Kurdish delegation to visit Baghdad to discuss secession following settlement talks
Baghdad (IraqiNews.com) A Kurdish delegation will visit Iraq soon to discuss Kurdistan Region’s demand for statehood, according to an official at the autonomous region’s ruling party.
Ashwaq al-Jaff, an Iraq parliament member from the Kurdistan Democratic Party, said Kurdish political players have agreed to form a delegation to visit Baghdad for discussions over the region’s long-demanded independence besides a set of other hanging issues.
The delegation is planned to comprise all Kurdish political movements, including the Movement for Change, the region’s largest opposition party.
Kurdistan gained autonomous governance based on the 2005 constitution, but is still considered a part of Iraq. The region was created in 1970 based on an agreement with the Iraqi government, ending years of fierce fighting.

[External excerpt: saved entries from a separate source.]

{"compound": "tetragonal Cu1 Ga2 P1 Se2", "space_group": "I-4m2", "method": "HSE06", "volume [Å³/atom]": 22}
{"compound": "rhombohedral C1 Li1 O3", "space_group": "R-3c", "method": "MS2", "density of states within about 0.2 eV of the Fermi level [states/eV per atom]": 0.573}
{"compound": "orthorhombic Al2 Ga1 N3", "space_group": "Imm2", "system": "at a pressure of 3 GPa", "method": "HSE06", "theoretical smallest direct gap [eV]": 4.651, "lab value": "Al2 Ga1 N3 (alloy, P63mc): band gap = 4.87 eV (film, optical transmittance and reflectance)"}
{"compound": "tetragonal Al3 Co2 Ni1", "space_group": "P4/mmm", "method": "EAM (force field)", "volume [Å³/atom]": 13}
{"compound": "tetragonal Al2 Co3 Ge1", "space_group": "P4/mmm", "method": "HSE06", "theoretical band gap [eV]": 0.0}
{"compound": "rhombohedral Hf3 Mo1 N6 W2", "space_group": "R32", "method": "r2SCAN", "remark": "doubtful: the cell and its end members may not have kept one structure", "energy of mixing from HfWN2 and HfMoN2 in the P-6m2 structure [meV/atom]": -7.263}
{"compound": "tetragonal Al3 Ge3 Ni4 Ta2", "space_group": "I4/mmm", "method": "AM05", "density of states within about 0.4 eV of the Fermi level [states/eV per atom]": 0.333}
{"compound": "cubic Au1 Cu1 Hf1 Zn1", "space_group": "F-43m", "method": "SCAN", "formation energy [eV/atom]": -0.4}
{"compound": "rhombohedral As3 In7 P2 Sb2", "space_group": "R3m", "method": "r2SCAN", "lattice constant a [Å]": 4.369, "lattice constant c [Å]": 75.08, "density [g/cm³]": 5.355, "mean distance to the nearest neighbour [Å]": 2.636, "shortest distance from P to its first shell of neighbours [Å]": 2.566, "longest distance from P to its first shell of neighbours [Å]": 2.634}
{"compound": "Pb2SiC", "space_group": "P3m1", "method": "PET-MAD-S 1.6 (machine-learned potential)", "volume [Å³/atom]": 21}
{"compound": "trigonal barium disilicide", "system": "(11-20) in-plane biaxial strain of -2.25%, no out-of-plane cell relaxation", "method": "r2SCAN+SOC", "density of states within about 0.2 eV of the Fermi level [states/eV per atom]": 0.316, "mean Fermi velocity [10⁵ m/s]": 5.776, "energy relative to the unstrained cell [meV/atom]": 10.79, "mean in-plane stress, positive in tension [GPa]": -3.162}
{"compound": "tetragonal Hf1 N2 O1 Ti1", "space_group": "I4mm", "method": "r2SCAN", "volume [Å³/atom]": 16}
{"compound": "tetragonal Ga2 La1 Sc2", "space_group": "I4/mmm", "method": "PBEsol", "formation energy [eV/atom]": -0.5}
{"compound": "orthorhombic Co3 Cr2 Fe1 Ta6", "space_group": "Immm", "method": "r2SCAN", "volume [Å³/atom]": 14}
{"compound": "trigonal Hf2 S2 Se4 Sn1", "space_group": "P3m1", "system": "[11-20] axis strained by +2%, remaining dimensions unchanged", "method": "r2SCAN+D3(BJ)", "lowest optical phonon at the zone centre (negative if imaginary) [cm⁻¹]": 16.53}
{"compound": "tetragonal Mg1 N4 W1 Zn2", "space_group": "I-42m", "method": "PBEsol", "volume [Å³/atom]": 12}
{"compound": "tetragonal N2 Nb1 Zr1", "space_group": "P4/mmm", "system": "sheared by +1.12% between the [110] and [001] axes", "method": "r2SCAN", "lowest optical phonon at the zone centre (negative if imaginary) [cm⁻¹]": 131.9}
{"compound": "tetragonal Ag1 La2 Sr1", "space_group": "P4mm", "method": "PET-OMat-S (machine-learned potential)", "lowest optical phonon at the zone centre (negative if imaginary) [cm⁻¹]": 54.88}
{"compound": "hexagonal Cd2 Mg1 S3", "space_group": "P63mc", "method": "PBEsol", "lowest optical phonon at the zone centre (negative if imaginary) [cm⁻¹]": 26.68}
{"compound": "MgGa2HfO6", "space_group": "R3", "method": "MN15", "volume [Å³/atom]": 10}
{"compound": "Sc3InO6", "space_group": "R-3", "method": "PBEsol", "lowest optical phonon at the zone centre (negative if imaginary) [cm⁻¹]": 109.2, "mean electronic relative permittivity": 4.588, "long-wavelength refractive index (mean over directions)": 2.142, "birefringence (extraordinary less ordinary index)": -0.005}
{"compound": "cubic triiron aluminide (Fe3Al)", "space_group": "Fm-3m", "method": "revTPSS", "volume [Å³/atom]": 11}
{"compound": "orthorhombic ordered CsFe2Se1.5S0.5", "space_group": "Amm2", "method": "optB86b-vdW", "theoretical band gap [eV]": 0.0}
{"compound": "tetragonal Al4 Cu1 Ir2 Pt1", "space_group": "P4mm", "method": "PBEsol", "theoretical band gap [eV]": 0.0}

Calculated properties

formula  system  method  remark  result
tetragonal (P42/nmc) Hf0.5Zr0.5O2 with Gd on 6.25% of the cation sites and compensating vacancies on 1.56% of the O sites  clamped to the polar phase's (111) plane at 0% biaxial strain, in its own lowest orientation, one quasi-random Hf15Zr15Gd2O63 cell  r2SCAN+rVV10  the tetragonal cell is distorted, and is tetragonal only on average  mean Bader charge of Gd 2.23 e; mean Bader charge of Hf 2.73 e; mean Bader charge of Zr 2.70 e; mean Bader charge of O -1.36 e
ZrO2 in the monoclinic P21/c phase with cation-site fractions of 6.25% Gd and 3.12% Ce and a compensating O-site vacancy fraction of 1.56%  fully relaxed, single Zr29Gd2CeO63 SQS  r2SCAN+rVV10  -  mean Bader charge of Gd 2.20 e; mean Bader charge of Zr 2.68 e; mean Bader charge of Ce 2.38 e; mean Bader charge of O -1.34 e
(Gd, F)-codoped ZrO2 in the antipolar Pbca structure (3.12% cation and 1.56% anion substitution, respectively)  fully relaxed, single Zr31GdO63F SQS  r2SCAN+rVV10  -  mean Bader charge of Gd 2.22 e; mean Bader charge of Zr 2.69 e; mean Bader charge of O -1.35 e; mean Bader charge of F -0.82 e
vacancy-compensated Gd-doped Pca2₁ HfO2, Gd on 6.25% of cation sites and vacancies on 1.56% of O sites  (001) film, equibiaxial strain -1%, one SQS realization, cell contents Hf30Gd2O63  r2SCAN+rVV10  -  mean Bader charge of Gd 2.19 e; mean Bader charge of Hf 2.72 e; mean Bader charge of O -1.37 e
non-polar orthorhombic (Pbcn) HfO2 with Gd on 3.12% of the cation sites and Ta on 3.12% of the cation sites  stress-free, one quasi-random Hf30GdTaO64 cell  r2SCAN+rVV10  -  mean Bader charge of Gd 2.23 e; mean Bader charge of Hf 2.74 e; mean Bader charge of Ta 3.05 e; mean Bader charge of O -1.37 e
antipolar orthorhombic (Pbca) Hf0.5Zr0.5O2 with Gd on 6.25% of the cation sites and Ta on 6.25% of the cation sites  stress-free, one quasi-random Hf14Zr14Gd2Ta2O64 cell  r2SCAN+rVV10  -  mean Bader charge of Gd 2.21 e; mean Bader charge of Hf 2.73 e; mean Bader charge of Zr 2.69 e; mean Bader charge of Ta 3.04 e; mean Bader charge of O -1.35 e
gadolinium- and fluorine-doped Hf0.5Zr0.5O2 in the nonpolar Pbcn o-phase (3.12% of cation sites and 1.56% of anion sites, respectively)  fully relaxed, single Zr16Hf15GdO63F SQS  r2SCAN+rVV10  -  mean Bader charge of Gd 2.25 e; mean Bader charge of Hf 2.74 e; mean Bader charge of Zr 2.70 e; mean Bader charge of O -1.36 e; mean Bader charge of F -0.82 e
Gd–Ti co-doped polar o-phase HfO2 (Pca2_1) with Gd on 12.5% and Ti on 6.25% of cation sites, compensated by vacancies on 3.12% of O sites  fully relaxed, single Hf26Gd4Ti2O62 SQS  r2SCAN+rVV10  the polar phase is strongly distorted  mean Bader charge of Gd 2.21 e; mean Bader charge of Hf 2.72 e; mean Bader charge of Ti 2.33 e; mean Bader charge of O -1.36 e
gadolinium and tantalum co-doped tetragonal-phase ZrO2 (P42/nmc), at 6.25% and 6.25% of cation sites, respectively  fully relaxed, single Zr28Gd2Ta2O64 SQS  r2SCAN+rVV10  -  mean Bader charge of Gd 2.22 e; mean Bader charge of Zr 2.70 e; mean Bader charge of Ta 3.00 e; mean Bader charge of O -1.34 e
monoclinic (P21/c) HfO2 with Gd on 3.12% of the cation sites and F on 1.56% of the anion sites  stress-free, one quasi-random Hf31GdO63F cell  r2SCAN+rVV10  -  mean Bader charge of Gd 2.21 e; mean Bader charge of Hf 2.72 e; mean Bader charge of O -1.36 e; mean Bader charge of F -0.80 e
antipolar orthorhombic HfO2 (space group Pbca) in which gadolinium and germanium substitute for 12.5% and 6.25% of the cations, respectively, and 3.12% of the oxygen sites are left empty to compensate  fully relaxed, single Hf26Gd4Ge2O62 SQS  r2SCAN+rVV10  a more distorted form of the stress-free antipolar phase is lower  mean Bader charge of Gd 2.21 e; mean Bader charge of Hf 2.72 e; mean Bader charge of Ge 2.48 e; mean Bader charge of O -1.36 e
vacancy-compensated Gd-doped Pca2₁ Hf0.5Zr0.5O2, Gd on 12.5% of cation sites and vacancies on 3.12% of O sites  (001) film, equibiaxial strain 0%, one SQS realization, cell contents Hf14Zr14Gd4O62  r2SCAN+rVV10  -  mean Bader charge of Gd 2.21 e; mean Bader charge of Hf 2.72 e; mean Bader charge of Zr 2.68 e; mean Bader charge of O -1.36 e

Crystal & Case & Functional & Remark & Result \\
\hline
clean Si(001)-2×1 with rebonded SB steps & reaction GeH4(g) → GeH3* + H* (dissociative adsorption) at two neighbouring rebonded atoms at a step's foot (bare Si and bare Si), 4.73 nm² cell & r2SCAN+rVV10 & a structure isn't fully relaxed; the steps were kept buckled, though a level form with spins is lower in some methods & zero-point correction to the reaction energy (from the separated reactants to the product) 0.07 eV \\
fluorinated anatase TiO2(101), with 5.2 terminal F and 5.2 bridging F per nm² & etch step *TiF2 + HF(g) → *TiF2-F + H (on 1 F) (HF splitting its H-F bond), lateral cell size: 1.16 nm² & r2SCAN+rVV10 & other bonds change too; the product isn't quite the equation's & zero-point correction to the reaction energy (from the separated reactants to the product) 0.06 eV \\
AlN(0001), with three F for every four top Al atoms & etch step *AlF2 + HCl(g) → *AlF2-Cl + H (on 1 N) (HCl splitting its H-Cl bond), in-plane supercell area: 1.00 nm2 & r2SCAN+rVV10 & other bonds change too; the polar slab has an unscreened field; the product isn't quite the equation's & zero-point correction to the reaction energy (from the separated reactants to the product) 0.17 eV \\
Ru(0001) surface, no adsorbates or surface termination groups & reaction SiHMe3 → SiMe3* + H* (dissociative adsorption), 1.01 nm² simulation cell & r2SCAN+rVV10 & - & zero-point correction to the reaction energy (from the separated reactants to the product) -0.07 eV \\
HfO2 in the amorphous state & reaction Hf-O + HBr → Hf-Br + H-O of one molecule with one Hf-O bond, for one 2.17 Å bond chosen for a low-energy transition state, attacked Hf bonded to 7 O, leaving O bonded to 4 Hf at 101°, 106° and 130° to that bond & r2SCAN+rVV10 & a learned potential made the glass; other bonds change too; the molecule splits at another bond first; the attacked bond doesn't fully break & zero-point correction to the reaction energy (from the free gas and the empty glass) 0.17 eV \\
W(110) whose terrace holds 5.3 Cl atoms per nm² & etch step *WOCl2 + *Cl → WOCl3(g) (the W is an adatom, and takes Cl from the terrace), in-plane supercell area: 1.13 nm2 & r2SCAN+rVV10 & the open-shell product is less sure & zero-point correction to the reaction energy (to the separated products) -0.03 eV \\
Nb(110) with 4.9 Cl per nm² on its terrace & etch step *NbOCl + *Cl → NbOCl2(g) (the Nb is an adatom, and takes Cl from the terrace), 1.23 nm² cell & r2SCAN+rVV10 & the open-shell product is less sure & zero-point correction to the reaction energy (to the separated products) -0.05 eV \\
pristine Cu2O(111) surface & ligand transfer O* + SO2Cl2 → O-SO2Cl* + Cl*, which hands Cl to a top Cu atom (originally bonded to 1 O), in-plane supercell area: 1.24 nm2 & r2SCAN+rVV10 & - & zero-point correction to the reaction energy (from the separated reactants to the product) 0.02 eV \\
hydroxylated monoclinic ZrO2(001), with 7.5 bridging OH per nm² & reaction O-H* + HfCp(NMe2)3 → O-Hf(C5H5)(NMe2)2* + HNMe2 (first ligand exchange), computational cell spanning 1.07 nm^2 & r2SCAN+rVV10 & - & zero-point correction to the reaction energy (from the separated reactants to the separated products) 0.00 eV \\
Au(111) whose terrace holds 3.4 Cl atoms per nm² & etch step *AuCl + *Cl → AuCl2(g) (the Au is an adatom, and takes Cl from the terrace), in-plane supercell area: 1.16 nm2 & r2SCAN+rVV10 & the open-shell product is less sure & zero-point correction to the reaction energy (to the separated products) -0.01 eV \\
bare (10-10) surface of wurtzite ZnO & reaction SiMe3(NMe2) → SiMe3* + NMe2* (dissociative adsorption), 1.34 nm² simulation cell & r2SCAN+rVV10 & a structure isn't fully relaxed; charge probably enters the slab's conduction band, so it's sensitive to the k-mesh and method & zero-point correction to the reaction energy (from the separated reactants to the product) -0.02 eV \\
Si0.75Ge0.25(001)-(2×1) with H background coverage around the reaction site, fully strained to Si (−1.0%) & reaction Cl* + H* → HCl(g) (recombinative desorption) at neighbouring atoms of two dimers in one row (Ge-Cl and Ge-H), 2.36 nm² simulation cell & r2SCAN+rVV10 & one random arrangement of the alloy & zero-point correction to the reaction energy (to the separated products) -0.06 eV \\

First-principles data

Si dangling bond back-bonded to two Si and one O near the HfO$_2$/Si(001) interface, 0.6 Å into the Si from interface 2, the lower (001) face of Si against HfO2, total charge 0, reaction: Si• + H2 → Si-H + H
functional: LC-ωPBE + transition-state theory with a kT/h prefactor
remark: one path at one site in one model; the released atom ends up bonded, not free; the same calculation in HSE06 missed its lab check
log₁₀ of the forward reaction rate (s⁻¹) including zero-point energy at 125 °C: 6.0
log₁₀ of the forward reaction rate (s⁻¹) including zero-point energy at 400 °C: 9.1
log10 k$_r$ (s⁻¹, ZPE-corrected, T = 125 °C): 6.7
log10 k$_r$ (s⁻¹, ZPE-corrected, T = 400 °C): 9.5

SiO$_2$/Si(001), Si dangling bond (backed by three Si, a model of the Pb1 centre) near the interface, 0.6 Å into the Si from interface 2, total charge 0, reaction: Si-H + HF → Si-F + H2
functional: RPBE + transition-state theory with a kT/h prefactor
remark: one path at one site in one model; not checked against measurements
log₁₀ of the forward reaction rate (s⁻¹) including zero-point energy at 125 °C: -3.1
log₁₀ of the forward reaction rate (s⁻¹) including zero-point energy at 400 °C: 3.7

Ga dangling bond back-bonded to three As atoms near the HfO$_2$/GaAs(110) interface, 1.0 Å into the GaAs from interface 2, the lower (110) face of GaAs against HfO2, total charge +1, reaction: Ga-H + H in a bond of the channel → bare Ga + H2
functional: HISS + transition-state theory with a kT/h prefactor
remark: one path at one site in one model; the bonds that change differ from those named; not checked against measurements
log₁₀ of the forward reaction rate (s⁻¹) including zero-point energy at 125 °C: -2.2
log₁₀ of the forward reaction rate (s⁻¹) including zero-point energy at 400 °C: 4.2
log10 k$_r$ (s⁻¹, ZPE-corrected, T = 125 °C): 3.3
log10 k$_r$ (s⁻¹, ZPE-corrected, T = 400 °C): 7.5

V_O near the a-HfO$_2$/a-In$_2$O$_3$ interface, 0.6 Å into the amorphous In2O3 from interface 1, total charge 0, reaction: the O vacancy + H2 → 2 H on its cations
functional: RPBE + transition-state theory with a kT/h prefactor
remark: one path at one site in one model; not checked against measurements
log₁₀ of the forward reaction rate (s⁻¹) including zero-point energy at 125 °C: -0.5
log₁₀ of the forward reaction rate (s⁻¹) including zero-point energy at 400 °C: 5.2
log10 k$_r$ (s⁻¹, ZPE-corrected, T = 125 °C): 4.6
log10 k$_r$ (s⁻¹, ZPE-corrected, T = 400 °C): 8.2

SiO$_2$ on pseudomorphic Si$_{0.75}$Ge$_{0.25}$(110) with the in-plane lattice constant of Si, Si dangling bond (backed by three Si, a centre of the Pb family) near the interface, 0.9 Å into the Si0.75Ge0.25 from interface 1, total charge +1, reaction: Si-H + H on an anion → bare Si + H2
functional: HISS + transition-state theory with a kT/h prefactor
remark: one path at one site in one model; the same calculation in HSE06 missed its lab check
log₁₀ of the forward reaction rate (s⁻¹) including zero-point energy at 125 °C: 3.1
log₁₀ of the forward reaction rate (s⁻¹) including zero-point energy at 400 °C: 7.3
log10 k$_r$ (s⁻¹, ZPE-corrected, T = 125 °C): 7.2
log10 k$_r$ (s⁻¹, ZPE-corrected, T = 400 °C): 9.8

N dangling bond (backed by two Si) near the interface of Si$_3$N$_4$ on Si(001), 1.6 Å into the amorphous Si3N4 from interface 1, total charge 0, reaction: N-H → bare N + H on a nearby anion
functional: HSE06 + transition-state theory with a kT/h prefactor
remark: one path at one site in one model; not checked against measurements
log₁₀ of the forward reaction rate (s⁻¹) including zero-point energy at 125 °C: -3.6
log₁₀ of the forward reaction rate (s⁻¹) including zero-point energy at 400 °C: 3.4
log10 k$_r$ (s⁻¹, ZPE-corrected, T = 125 °C): 10.8
log10 k$_r$ (s⁻¹, ZPE-corrected, T = 400 °C): 11.9

an O vacancy near the interface of amorphous HfO2 on amorphous InGaZn4O7, 2.7 Å into the amorphous InGaZn4O7 from interface 1, total charge +1, reaction: H in the O vacancy → the vacancy + H on a nearby anion
functional: r2SCAN + transition-state theory with a kT/h prefactor
remark: one path at one site in one model; the reactants have a lower arrangement; not checked against measurements
log₁₀ of the forward reaction rate (s⁻¹) including zero-point energy at 125 °C: -1.4
log₁₀ of the forward reaction rate (s⁻¹) including zero-point energy at 400 °C: 4.7

O vacancy near the interface of HfO$_2$/SiO$_2$ on the (001) surface of Si, 1.1 Å into the amorphous SiO2 from interface 1, the upper (001) face of Si against SiO2, total charge 0, reaction: Si-Si + HF → Si-F + H-Si
functional: RPBE + transition-state theory with a kT/h prefactor
remark: one path at one site in one model; may include a change elsewhere in the stack; not checked against measurements
log₁₀ of the forward reaction rate (s⁻¹) including zero-point energy at 125 °C: 0.3
log₁₀ of the forward reaction rate (s⁻¹) including zero-point energy at 400 °C: 5.7
log10 k$_r$ (s⁻¹, ZPE-corrected, T = 125 °C): -20.6
log10 k$_r$ (s⁻¹, ZPE-corrected, T = 400 °C): -6.7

DFT results

Calculations on HfO2 + 12.5 at.% Lu + 12.5 at.% Nb (cation basis), orthorhombic Pbca, antipolar (fully relaxed, single Hf24Lu4Nb4O64 SQS) with r2SCAN+rVV10 yield a cell volume per cation of 33.00 Å3.
Calculations on layered hexagonal (held flat) AlN (clamped to the wurtzite phase's (0001) plane at 0% biaxial strain) with r2SCAN+rVV10 yield a cell volume per cation of 18.31 Å3, a c/a ratio of 1.414 and a mean biaxial stress (tension positive) of -35.6 GPa.
Calculations on t-phase (P42/nmc) ZrO2 with La and Al dopants on 3.12% and 3.12% of the cation sites and compensating vacancies on 1.56% of the O sublattice (fully relaxed, single Zr30LaAlO63 SQS) with r2SCAN+rVV10 yield a cell volume per cation of 33.75 Å3.
Calculations on wurtzite AlN with Hf on 6.25% of the cation sites and compensating vacancies on 2.08% of the cation sites ((0001) film at +3% biaxial strain, one quasi-random Al44Hf3N48 cell) with r2SCAN+rVV10 yield a cell volume per cation of 22.09 Å3, a c/a ratio of 1.510, a mean wurtzite internal parameter u of 0.3955 and a mean biaxial stress (tension positive) of 11.4 GPa.
With r2SCAN+rVV10, we obtain for zinc blende AlN with B on 25% of the cation sites (stress-free, one quasi-random Al36B12N48 cell) a cell volume per cation of 18.35 Å3.
With r2SCAN+rVV10, we obtain for Pca2₁ ZrO2 with 6.25% Er on cation sites, compensated by vacancies on 1.56% of O sites ((111) epitaxial film, +2% biaxial strain, alloy modeled by one Zr30Er2O63 SQS) a cell volume per cation of 34.96 Å3, an average polar anion displacement relative to the fluorite structure of 0.240 Å and a mean biaxial stress (tension positive) of 5.8 GPa.
Calculations on Y-doped polar orthorhombic (Pca2_1) HfO2 with Y on 6.25% of cation sites, compensating vacancies on 1.56% and uncompensated vacancies on 1.56% of the O sites (zero stress, one Hf30Y2O62 SQS supercell, coherent switching path through the t-phase) with r2SCAN+rVV10 yield a volume per cation site (TS) of 33.38 Å3 and a calculated bandgap (at the transition state) of 1.60 eV.
With r2SCAN+rVV10, we obtain for titanium-doped rocksalt ZnO, dopant site fraction 2.08%, compensating cation-vacancy site fraction 2.08% (fully relaxed, single Zn46TiO48 SQS) a cell volume per cation of 19.24 Å3.
With r2SCAN+rVV10, we obtain for wurtzite GaN with 8.33% Gd on the cation sublattice (stress-free, one Ga44Gd4N48 SQS, most favourable unconstrained ferroelectric reversal path identified in a cell of 48 f.u.) (remark: 4f levels left out) a volume per cation site (TS) of 24.24 Å3, a c/a ratio at the transition state of 1.645 and a calculated bandgap (at the transition state) of 2.11 eV.
Calculations on wurtzite ZnO with Mg on 50% of the cation sites ((0001) film at -2% biaxial strain, one quasi-random Zn24Mg24O48 cell, uniform polarization reversal through the layered hexagonal structure) with r2SCAN+rVV10 yield a volume per cation site (TS) of 20.78 Å3, a c/a ratio at the transition state of 1.489 and a calculated bandgap (at the transition state) of 2.81 eV.
Calculations on wurtzite Ga0.75Sc0.25N with 2.08% La on the cation sublattice (cell relaxed to zero stress, single Ga35Sc12LaN48 SQS, all units switched together via the layered hexagonal phase) with r2SCAN+rVV10 yield a volume per cation site (TS) of 23.46 Å3, a c/a ratio at the transition state of 1.336 and a calculated bandgap (at the transition state) of 1.88 eV.
Calculations on t-phase ZrO2 (P42/nmc) with 3.12% Mg (cation-site basis) and 1.56% compensating O vacancies (O-site basis) (Zr31MgO63 SQS supercell, one configuration, matched to the polar phase's (001) plane at -1% biaxial strain, own lowest-energy orientation) with r2SCAN+rVV10 yield a cell volume per cation of 33.23 Å3 and a mean biaxial stress (tension positive) of -2.6 GPa.
Calculations on polar orthorhombic Hf0.5Zr0.5O2 with both Ge substitution (6.25% of cation sites) and uncompensated O-site vacancies (1.56% of O sites) (mechanically free, single SQS configuration Hf15Zr15Ge2O63, uniform polarization flip, spacer layers turn polar and polar layers turn into spacers) with r2SCAN+rVV10 (remark: another path to the same state is lower) yield a volume per cation site (TS) of 35.75 Å3 and a calculated bandgap (at the transition state) of 3.01 eV.
Calculations on C-doped antipolar orthorhombic Pbca Hf0.5Zr0.5O2 with 6.25% of the cation sites occupied by C (fully relaxed, single Hf15Zr15C2O64 SQS) with r2SCAN+rVV10 yield a cell volume per cation of 33.33 Å3.
With r2SCAN+rVV10, we obtain for polar orthorhombic ZrO2 (space group Pca2_1) with 3.12% of the cations replaced by Ca and 3.12% by Mo (stress-free, one Zr30CaMoO64 SQS, most favourable unconstrained ferroelectric reversal path identified in a cell of 32 f.u.) a volume per cation site (TS) of 34.25 Å3 and a calculated bandgap (at the transition state) of 2.57 eV.
Calculations on Gd-substituted Al0.75Sc0.25N in the layered hexagonal phase, kept flat, with Gd at 4.17% cation-site occupancy (fully relaxed, single Al34Sc12Gd2N48 SQS) with r2SCAN+rVV10 yield a cell volume per cation of 21.91 Å3 and a c/a ratio of 1.263.
With r2SCAN+rVV10, we obtain for monoclinic ZrO2, space group P21/c, doped with gallium (12.5% of cation sites) and containing 3.12% compensating oxygen vacancies (Zr28Ga4O62 SQS supercell, one configuration, matched to the polar phase's (001) plane at +2% biaxial strain, own lowest-energy orientation) a cell volume per cation of 34.71 Å3 and a mean biaxial stress (tension positive) of 1.2 GPa.
Calculations on monoclinic Hf0.5Zr0.5O2, space group P21/c, doped with lanthanum (6.25% of cation sites) and containing 1.56% compensating oxygen vacancies (Hf15Zr15La2O63 SQS supercell, one configuration, matched to the polar phase's (111) plane at -3% biaxial strain, own lowest-energy orientation) with r2SCAN+rVV10 yield a cell volume per cation of 34.24 Å3 and a mean biaxial stress (tension positive) of -6.5 GPa.
With r2SCAN+rVV10, we obtain for polar orthorhombic ZrO2 (space group Pca2_1) with 3.12% of the cations replaced by Sc and 3.12% by Ta (fully relaxed, single Zr30ScTaO64 SQS) a cell volume per cation of 33.76 Å3 and an average polar anion displacement relative to the fluorite structure of 0.288 Å.
Calculations on Hf0.5Zr0.5O2 + 12.5 at.% Ga (cation basis), orthorhombic Pbca, antipolar, with 3.12% of O sites empty to balance the dopant charge (fully relaxed, single Hf14Zr14Ga4O62 SQS) with r2SCAN+rVV10 yield a cell volume per cation of 32.76 Å3.
Calculations on polar orthorhombic HfO2 (space group Pca2_1) with 12.5% of the cations replaced by Gd and 12.5% by Nb (fully relaxed, single Hf24Gd4Nb4O64 SQS) with r2SCAN+rVV10 yield a cell volume per cation of 33.77 Å3 and an average polar anion displacement relative to the fluorite structure of 0.286 Å.
Calculations on (Li, Ga) co-doped layered hexagonal ZnO with 4.17% Li and 4.17% Ga on the cation sites, layers held flat (fully relaxed, single Zn44Li2Ga2O48 SQS) with r2SCAN+rVV10 yield a cell volume per cation of 22.25 Å3 and a c/a ratio of 1.301.
With r2SCAN+rVV10, we obtain for wurtzite-structure AlN containing 16.7 at.% magnesium and 8.33 at.% tantalum relative to total cations ((0001) film with εxx = εyy = +1% in the film plane, one Al36Mg8Ta4N48 SQS supercell, all dipoles reversed together via the layered hexagonal structure) a volume per cation site (TS) of 19.56 Å3, a c/a ratio at the transition state of 1.364 and a calculated bandgap (at the transition state) of 0.80 eV.
With r2SCAN+rVV10, we obtain for monoclinic (P21/c) Hf0.5Zr0.5O2 with Gd on 6.25% of the cation sites and compensating vacancies on 1.56% of the O sites (clamped to the polar phase's (001) plane at +2% biaxial strain, in its own lowest orientation, one quasi-random Hf15Zr15Gd2O63 cell) a cell volume per cation of 35.34 Å3 and a mean biaxial stress (tension positive) of -0.1 GPa.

Al-Jaff revealed that the issue was discussed during a visit to Erbil by Ammar al-Hakim, a Shia cleric leading Iraq’s largest political coalition- the National Iraqi Alliance. Hakim led an alliance delegation on Sunday during a visit to Erbil to discuss a national settlement he championed for post-Islamic State Iraq. The Kurdish side of the talks had voiced opposition to a provision in Hakim’s document which bars secession from Iraq under any circumstances.
Hakim arrived Monday to the Iraqi province of Sulaymaniyah to discuss his project with Kurdish opposition parties.